Friday, April 30, 2010

Window on Eurasia: Ukraine Needs to Become a Federal State, New Vice Premier Says

Paul Goble

Vienna, April 30 – Although the Sevastopol base deal and Kyiv’s shift on the nature of the Terror Famine have attracted far more attention, plans being developed by the new government in Kyiv to transform Ukraine from a unitary state to a federal one may have a greater impact not only on that country’s internal development but on its relations with Russia.
In an interview in the current issue of “Gazeta 2000,” Viktor Tikhonov, the new vice prime minister for regional policy, says that he is “a convinced supporter of the ideals of decentralization of power and federalism,” arguing that this is consistent with Ukrainian history and Ukrainian needs for the future (2000.net.ua/2000/derzhava/vlast/66465).
Tikhonov is not only the first such vice premier of Ukraine – earlier Ukrainian governments did not have that post – but he is the author of the book, “A Federalism Manifestoa, or The Path to a Democratic State,” in which he outlined his commitment to the decentralization of power and the reconfiguration of Ukraine’s local and regional governments.
The new vice premier says that he is following in a long line of Ukrainian leaders who believed that their republic must be a federation. “At the end of the 19th and beginning of the 20th century,” he notes, “Mikhail Dragomanov and Mikhail Hrushevsky saw Ukraine as a federation” rather than as a unitary state.
“In 1991, at the time of the first presidential elections,” Tikhonov continues, “two of the four candidates – Vyacheslav Chornobil and Vladimir Grinyev – [also] spoke out for a federal system. [Moreover,] the then-chairman of the Verkhovna Rada Ivan Plushch also publically called for the decentralization of power and the federalization” of Ukraine.
The 1996 Constitution, he says, put an end to this discussion and defined Ukraine as a unitary state, “but at the same time, many questions of the territorial organization of the state were not resolved.” And subsequent events “have shown that the existing model does not correspond to contemporary tasks.”
“However much we talk about seeking to achieve the same level as the developed countries of Europe,” Tikhonov says, “if we do not change anything, then we will hardly be able to achieve positive results.” Consequently, President Viktor Yanukovich has made “the decentralization of power” a “strategic task.”
Obviously this is a many-sided task, he continues, and the government has been in place only a short time.
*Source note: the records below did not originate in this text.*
## monoclinic FeO2 (iron oxide) (space group C2/c), V_O migration, ion charge: -2, path: the easiest
ML-r²SCAN on a learned potential's paths results
Em: 0.90 eV

## tetragonal CaLaAlO4 (calcium lanthanum aluminum oxide) (space group I4mm), V_O migration, ion charge: -2, path: the easiest
ML-r²SCAN on a learned potential's paths results
Em: 0.58 eV

## monoclinic HgSn3ZnK6Te11 (space group Cc), interstitial Te (Te_i) diffusion, path: the easiest
ML-r²SCAN+rVV10 on a learned potential's paths results
Em: 0.47 eV

## perovskite LuNdO3, V_O migration, ion charge: -2, path: the easiest
ML-HSE06 on a learned potential's paths results
Em: 0.45 eV

## tetragonal Mg12Te3Se4S5 (space group I-42d), interstitial Te (Te_i) diffusion, ion charge: 2, path: the easiest
ML-r²SCAN on a learned potential's paths results
Em: 0.37 eV

## orthorhombic Pd3GeSe (space group Pmc21), V_Se migration, path: the easiest
ML-r²SCAN on a learned potential's paths results
Em: 1.31 eV

## monoclinic WAu6O8 (tungsten gold oxide) (space group Cm), V_O migration, ion charge: -2, path: the easiest
ML-HSE06 on a learned potential's paths results
Em: 1.12 eV

## Cs2AgAlSb2 (space group Ibam), Sb migration by the vacancy mechanism, charge: -3, path: the easiest
ML-r²SCAN+rVV10 on a learned potential's paths results
Em: 1.04 eV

# Predictions of a model fitted to DFT for possibly hypothetical materials (not first-principles results)

- CrCuS₄Ti [P2/m]: ML-DFT-HSE06 estimated band gap 0.51 eV
- Ba₃BiGe₃Ni₂O₁₄Rb [P2₁]: ML-DFT-HSE06 estimated band gap 2.45 eV
- Cs2Sb3As3Te [P-1]: ML-HSE06 with spin-orbit coupling estimated band gap 1.37 eV
- Ca₂CuO₆Ru [C2]: ML-DFT-HSE06 estimated band gap 1.11 eV
- Ba₄F₆O [P4₂/nmc]: ML-DFT-HSE06 estimated band gap 5.07 eV
- CaMgS2 [Pmma]: ML-DD-r2SCANH with spin-orbit coupling estimated band gap 4.42 eV
- Ca₄LaTe₅ [I4/mmm]: ML-DFT-HSE06 estimated band gap 0.00 eV
- AsO₆PtRa [R3m]: ML-DFT-HSE06 estimated band gap 0.45 eV
- AsCdNaO₄ [Pnma]: ML-DFT-HSE06 estimated band gap 4.13 eV
- lithium metaborate [P2₁/c]: an ML model of an optimally tuned hybrid estimated band gap 9.88 eV
- Er3ZnReAsN [Pnma]: ML-DFT-HSE06 (remark: 4f levels left out) estimated band gap 0.00 eV
- BaGeN₂ [Pbca]: ML-DFT-HSE06 estimated band gap 3.68 eV
- HfIn₂MnO₄ [P-6m2]: ML-GW (G0W0 from HSE06) estimated band gap 0.42 eV
- Ag₂Br₅Pd [C2/m]: ML-G0W0 with spin-orbit coupling estimated band gap 0.82 eV
- AgPd₃Sb₂ [C2/m]: ML-HSE06 with spin-orbit coupling estimated band gap 0.00 eV
- Bi₃Ga₂Se₅Y₂Zn₃ [I4/mmm]: ML-DD-r2SCANH with spin-orbit coupling estimated band gap 0.27 eV
- Cs₁₅Ga₁₂Na₅O₈Te₃₀ [P1]: ML-GW (G0W0 from HSE06) estimated band gap 2.53 eV
- AlCo₂Te [I4/mmm]: ML-DFT-HSE06 estimated band gap 0.00 eV
- S₃Tm₄ [Cmmm]: ML-DFT-HSE06 (remark: 4f levels left out) estimated band gap 0.00 eV
- Ca₁₃Cd₄S₁₇ [P4/mmm]: ML-DFT-HSE06 estimated band gap 2.21 eV
- Bi2Ga4S9 [Pbam]: ML-G0W0 with spin-orbit coupling estimated band gap 2.87 eV
- F₄Fr₂Sr [Pbam]: ML-DFT-HSE06 estimated band gap 6.67 eV
- B₃₆N₃₅P [P3m1]: ML-GW (G0W0 from r2SCAN) estimated band gap 5.27 eV
- Ga₆La₄O₁₄ [R3m]: ML-DFT-HSE06 estimated band gap 3.08 eV
- HfHgO₁₂Pb₃Ti₃ [P-1]: ML-DFT-HSE06 estimated band gap 3.02 eV
- BCrTi₂ [Cmcm]: ML-DFT-HSE06 estimated band gap 0.00 eV
- Ho₈MnO₄₈Sc₂₃ [P4₂]: ML-DFT-HSE06 (remark: 4f levels left out) estimated band gap 3.43 eV
- F₆Rb₂SbTl [R3]: ML-DFT-HSE06 estimated band gap 5.05 eV
- GeSnSr₂Te₄ [P2/m]: ML-DFT-HSE06 estimated band gap 1.74 eV
- BaCoFeO₄ [P4₁22]: ML-DFT-HSE06 estimated band gap 2.69 eV
- As2O5 [Pnma]: ML-DD-RSH-CAM estimated band gap 5.77 eV
- BiLaNa₂O₄ [P2/m]: ML-DFT-HSE06 estimated band gap 2.78 eV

But its focus in this area is already clear: “Today, regional policy is the collection of measures directed at the establishment of effective measures of social-economic development of the regions.”
On the one hand, that will require the expansion of accords between Kyiv and particular regions as called for by the September 2005 law. But on the other, Tikhonov continues, it will require the consolidation of local and regional governments. Ukraine currently has “more than 12,000 organs of local self-administration,” he says, and “this is too many.”
And he goes on to say that “without changes of administrative-territorial arrangements other reforms, in the sphere of economics, the budget, taxes, land reforms and so on – cannot be effectively achieved.” Consequently, “the new powers that be have the political will to conduct serious transformations” in this area.
In pursuing that course, Tikhonov says, “we will not avoid the amalgamation of administrative-territorial units at the lowest level (villages, settlements and cities).” There are too many of them and in rural areas they are too small to be economically and administratively effective.
But it is clear that Tikhonov wants to do more than just combine some rural governments, even if he says that at present “the main task of reforming the administrative-territorial arrangement of Ukraine is the establishment of self-sufficient, capable territorial community at the base and providing it with corresponding resources for development.”
Even the first steps he outlines will lead to struggles between those who will head the new larger entities and those who will lose their political base, and that division in many parts of Ukraine is likely to take on an ethnic dimension, especially in places where ethnic Ukrainians or Crimean Tatars are minorities of a larger area but now have their own political structures.
And if Tikhonov follows the ideas in his manifesto, he will likely seek to combine some existing oblasts, sparking controversy not only by allowing the predominantly ethnic Russian regions of the eastern part of the country to secure more power but also by permitting the ethnically Ukrainian western areas to gain more power locally even as they lose it nationally.
In that event, these moves toward federalism could undermine the territorial integrity of Ukraine. At the very least, many Ukrainian opposition leaders and many Ukrainian citizens are likely to view Tikhonov’s program as a threat, a perception that will do nothing to cool passions in Kyiv.